▸ **Directions for this task**
Every line of the material must be set down again without alteration.

▸ **Task inputs**
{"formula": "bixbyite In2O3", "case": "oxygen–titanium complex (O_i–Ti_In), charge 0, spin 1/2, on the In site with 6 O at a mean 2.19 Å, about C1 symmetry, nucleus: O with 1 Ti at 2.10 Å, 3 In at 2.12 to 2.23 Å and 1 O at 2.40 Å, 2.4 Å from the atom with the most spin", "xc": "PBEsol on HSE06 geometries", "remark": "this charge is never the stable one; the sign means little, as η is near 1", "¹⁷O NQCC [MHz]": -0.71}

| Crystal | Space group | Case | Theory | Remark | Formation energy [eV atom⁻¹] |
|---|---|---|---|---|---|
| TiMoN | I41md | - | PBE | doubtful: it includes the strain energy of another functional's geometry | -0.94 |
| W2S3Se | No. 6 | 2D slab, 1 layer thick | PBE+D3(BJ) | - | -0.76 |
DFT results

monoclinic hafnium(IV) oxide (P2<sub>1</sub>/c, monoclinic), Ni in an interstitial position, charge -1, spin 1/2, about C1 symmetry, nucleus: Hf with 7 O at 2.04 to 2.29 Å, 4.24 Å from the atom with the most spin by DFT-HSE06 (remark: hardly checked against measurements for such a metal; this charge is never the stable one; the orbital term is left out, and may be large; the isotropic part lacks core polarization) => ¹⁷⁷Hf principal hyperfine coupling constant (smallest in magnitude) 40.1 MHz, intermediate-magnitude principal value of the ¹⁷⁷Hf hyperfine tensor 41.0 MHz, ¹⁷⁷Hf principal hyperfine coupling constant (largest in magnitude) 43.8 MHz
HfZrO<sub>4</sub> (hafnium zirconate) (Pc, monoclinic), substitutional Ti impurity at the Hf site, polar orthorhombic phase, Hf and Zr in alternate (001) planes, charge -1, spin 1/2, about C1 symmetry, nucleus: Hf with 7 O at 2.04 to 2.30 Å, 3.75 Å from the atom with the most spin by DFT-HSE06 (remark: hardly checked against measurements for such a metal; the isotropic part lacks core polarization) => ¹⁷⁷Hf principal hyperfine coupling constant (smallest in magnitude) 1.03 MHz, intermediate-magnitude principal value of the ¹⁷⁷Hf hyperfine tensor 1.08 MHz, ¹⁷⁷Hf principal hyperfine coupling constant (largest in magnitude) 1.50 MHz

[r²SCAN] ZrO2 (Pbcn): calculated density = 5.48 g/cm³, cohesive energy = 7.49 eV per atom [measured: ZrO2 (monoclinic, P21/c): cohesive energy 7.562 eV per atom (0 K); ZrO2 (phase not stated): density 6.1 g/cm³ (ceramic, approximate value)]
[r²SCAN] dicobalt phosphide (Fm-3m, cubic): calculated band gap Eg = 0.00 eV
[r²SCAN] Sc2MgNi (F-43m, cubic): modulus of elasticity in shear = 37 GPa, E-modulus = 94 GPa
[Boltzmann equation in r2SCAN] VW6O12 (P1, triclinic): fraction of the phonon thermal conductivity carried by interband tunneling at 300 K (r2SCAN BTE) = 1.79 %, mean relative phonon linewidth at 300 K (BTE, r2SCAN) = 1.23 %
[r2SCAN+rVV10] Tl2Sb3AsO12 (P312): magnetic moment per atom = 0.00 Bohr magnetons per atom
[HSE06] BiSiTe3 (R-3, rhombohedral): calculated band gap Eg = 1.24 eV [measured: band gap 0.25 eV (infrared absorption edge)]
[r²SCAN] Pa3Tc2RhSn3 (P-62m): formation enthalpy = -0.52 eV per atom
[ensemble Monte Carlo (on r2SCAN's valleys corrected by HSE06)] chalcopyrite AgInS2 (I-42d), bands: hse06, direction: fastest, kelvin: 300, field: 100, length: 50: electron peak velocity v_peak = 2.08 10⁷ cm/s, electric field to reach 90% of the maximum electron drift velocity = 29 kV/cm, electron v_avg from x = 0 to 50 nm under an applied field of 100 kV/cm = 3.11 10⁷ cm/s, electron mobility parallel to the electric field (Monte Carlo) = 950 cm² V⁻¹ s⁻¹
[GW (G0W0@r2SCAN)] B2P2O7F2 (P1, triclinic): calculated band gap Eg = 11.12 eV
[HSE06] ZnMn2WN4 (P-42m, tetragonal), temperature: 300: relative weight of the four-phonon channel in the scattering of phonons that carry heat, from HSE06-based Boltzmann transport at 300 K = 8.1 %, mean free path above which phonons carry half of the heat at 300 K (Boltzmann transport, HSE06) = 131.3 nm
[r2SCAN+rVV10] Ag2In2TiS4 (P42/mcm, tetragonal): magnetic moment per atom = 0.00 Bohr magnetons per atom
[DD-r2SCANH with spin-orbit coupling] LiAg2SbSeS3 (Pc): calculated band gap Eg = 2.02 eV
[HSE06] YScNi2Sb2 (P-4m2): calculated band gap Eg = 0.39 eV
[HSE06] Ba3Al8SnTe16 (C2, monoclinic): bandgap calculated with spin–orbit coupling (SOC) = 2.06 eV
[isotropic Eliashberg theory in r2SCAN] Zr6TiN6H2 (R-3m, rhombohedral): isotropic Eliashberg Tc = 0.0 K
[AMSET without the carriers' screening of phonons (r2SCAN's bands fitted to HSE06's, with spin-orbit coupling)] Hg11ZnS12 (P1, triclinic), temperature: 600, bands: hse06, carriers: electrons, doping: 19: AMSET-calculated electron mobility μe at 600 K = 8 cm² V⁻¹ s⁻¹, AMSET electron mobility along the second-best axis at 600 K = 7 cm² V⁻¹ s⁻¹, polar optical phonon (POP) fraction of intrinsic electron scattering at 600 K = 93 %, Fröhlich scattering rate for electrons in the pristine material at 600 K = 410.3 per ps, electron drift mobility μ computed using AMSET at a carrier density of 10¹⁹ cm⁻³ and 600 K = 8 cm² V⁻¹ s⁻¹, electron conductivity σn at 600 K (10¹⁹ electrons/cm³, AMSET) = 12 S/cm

▸ **Exercise response**
{"formula": "bixbyite In2O3", "case": "oxygen–titanium complex (O_i–Ti_In), charge 0, spin 1/2, on the In site with 6 O at a mean 2.19 Å, about C1 symmetry, nucleus: O with 1 Ti at 2.10 Å, 3 In at 2.12 to 2.23 Å and 1 O at 2.40 Å, 2.4 Å from the atom with the most spin", "xc": "PBEsol on HSE06 geometries", "remark": "this charge is never the stable one; the sign means little, as η is near 1", "¹⁷O NQCC [MHz]": -0.71}

| Crystal | Space group | Case | Theory | Remark | Formation energy [eV atom⁻¹] |
|---|---|---|---|---|---|
| TiMoN | I41md | - | PBE | doubtful: it includes the strain energy of another functional's geometry | -0.94 |
| W2S3Se | No. 6 | 2D slab, 1 layer thick | PBE+D3(BJ) | - | -0.76 |
DFT results

monoclinic hafnium(IV) oxide (P2<sub>1</sub>/c, monoclinic), Ni in an interstitial position, charge -1, spin 1/2, about C1 symmetry, nucleus: Hf with 7 O at 2.04 to 2.29 Å, 4.24 Å from the atom with the most spin by DFT-HSE06 (remark: hardly checked against measurements for such a metal; this charge is never the stable one; the orbital term is left out, and may be large; the isotropic part lacks core polarization) => ¹⁷⁷Hf principal hyperfine coupling constant (smallest in magnitude) 40.1 MHz, intermediate-magnitude principal value of the ¹⁷⁷Hf hyperfine tensor 41.0 MHz, ¹⁷⁷Hf principal hyperfine coupling constant (largest in magnitude) 43.8 MHz
HfZrO<sub>4</sub> (hafnium zirconate) (Pc, monoclinic), substitutional Ti impurity at the Hf site, polar orthorhombic phase, Hf and Zr in alternate (001) planes, charge -1, spin 1/2, about C1 symmetry, nucleus: Hf with 7 O at 2.04 to 2.30 Å, 3.75 Å from the atom with the most spin by DFT-HSE06 (remark: hardly checked against measurements for such a metal; the isotropic part lacks core polarization) => ¹⁷⁷Hf principal hyperfine coupling constant (smallest in magnitude) 1.03 MHz, intermediate-magnitude principal value of the ¹⁷⁷Hf hyperfine tensor 1.08 MHz, ¹⁷⁷Hf principal hyperfine coupling constant (largest in magnitude) 1.50 MHz

[r²SCAN] ZrO2 (Pbcn): calculated density = 5.48 g/cm³, cohesive energy = 7.49 eV per atom [measured: ZrO2 (monoclinic, P21/c): cohesive energy 7.562 eV per atom (0 K); ZrO2 (phase not stated): density 6.1 g/cm³ (ceramic, approximate value)]
[r²SCAN] dicobalt phosphide (Fm-3m, cubic): calculated band gap Eg = 0.00 eV
[r²SCAN] Sc2MgNi (F-43m, cubic): modulus of elasticity in shear = 37 GPa, E-modulus = 94 GPa
[Boltzmann equation in r2SCAN] VW6O12 (P1, triclinic): fraction of the phonon thermal conductivity carried by interband tunneling at 300 K (r2SCAN BTE) = 1.79 %, mean relative phonon linewidth at 300 K (BTE, r2SCAN) = 1.23 %
[r2SCAN+rVV10] Tl2Sb3AsO12 (P312): magnetic moment per atom = 0.00 Bohr magnetons per atom
[HSE06] BiSiTe3 (R-3, rhombohedral): calculated band gap Eg = 1.24 eV [measured: band gap 0.25 eV (infrared absorption edge)]
[r²SCAN] Pa3Tc2RhSn3 (P-62m): formation enthalpy = -0.52 eV per atom
[ensemble Monte Carlo (on r2SCAN's valleys corrected by HSE06)] chalcopyrite AgInS2 (I-42d), bands: hse06, direction: fastest, kelvin: 300, field: 100, length: 50: electron peak velocity v_peak = 2.08 10⁷ cm/s, electric field to reach 90% of the maximum electron drift velocity = 29 kV/cm, electron v_avg from x = 0 to 50 nm under an applied field of 100 kV/cm = 3.11 10⁷ cm/s, electron mobility parallel to the electric field (Monte Carlo) = 950 cm² V⁻¹ s⁻¹
[GW (G0W0@r2SCAN)] B2P2O7F2 (P1, triclinic): calculated band gap Eg = 11.12 eV
[HSE06] ZnMn2WN4 (P-42m, tetragonal), temperature: 300: relative weight of the four-phonon channel in the scattering of phonons that carry heat, from HSE06-based Boltzmann transport at 300 K = 8.1 %, mean free path above which phonons carry half of the heat at 300 K (Boltzmann transport, HSE06) = 131.3 nm
[r2SCAN+rVV10] Ag2In2TiS4 (P42/mcm, tetragonal): magnetic moment per atom = 0.00 Bohr magnetons per atom
[DD-r2SCANH with spin-orbit coupling] LiAg2SbSeS3 (Pc): calculated band gap Eg = 2.02 eV
[HSE06] YScNi2Sb2 (P-4m2): calculated band gap Eg = 0.39 eV
[HSE06] Ba3Al8SnTe16 (C2, monoclinic): bandgap calculated with spin–orbit coupling (SOC) = 2.06 eV
[isotropic Eliashberg theory in r2SCAN] Zr6TiN6H2 (R-3m, rhombohedral): isotropic Eliashberg Tc = 0.0 K
[AMSET without the carriers' screening of phonons (r2SCAN's bands fitted to HSE06's, with spin-orbit coupling)] Hg11ZnS12 (P1, triclinic), temperature: 600, bands: hse06, carriers: electrons, doping: 19: AMSET-calculated electron mobility μe at 600 K = 8 cm² V⁻¹ s⁻¹, AMSET electron mobility along the second-best axis at 600 K = 7 cm² V⁻¹ s⁻¹, polar optical phonon (POP) fraction of intrinsic electron scattering at 600 K = 93 %, Fröhlich scattering rate for electrons in the pristine material at 600 K = 410.3 per ps, electron drift mobility μ computed using AMSET at a carrier density of 10¹⁹ cm⁻³ and 600 K = 8 cm² V⁻¹ s⁻¹, electron conductivity σn at 600 K (10¹⁹ electrons/cm³, AMSET) = 12 S/cm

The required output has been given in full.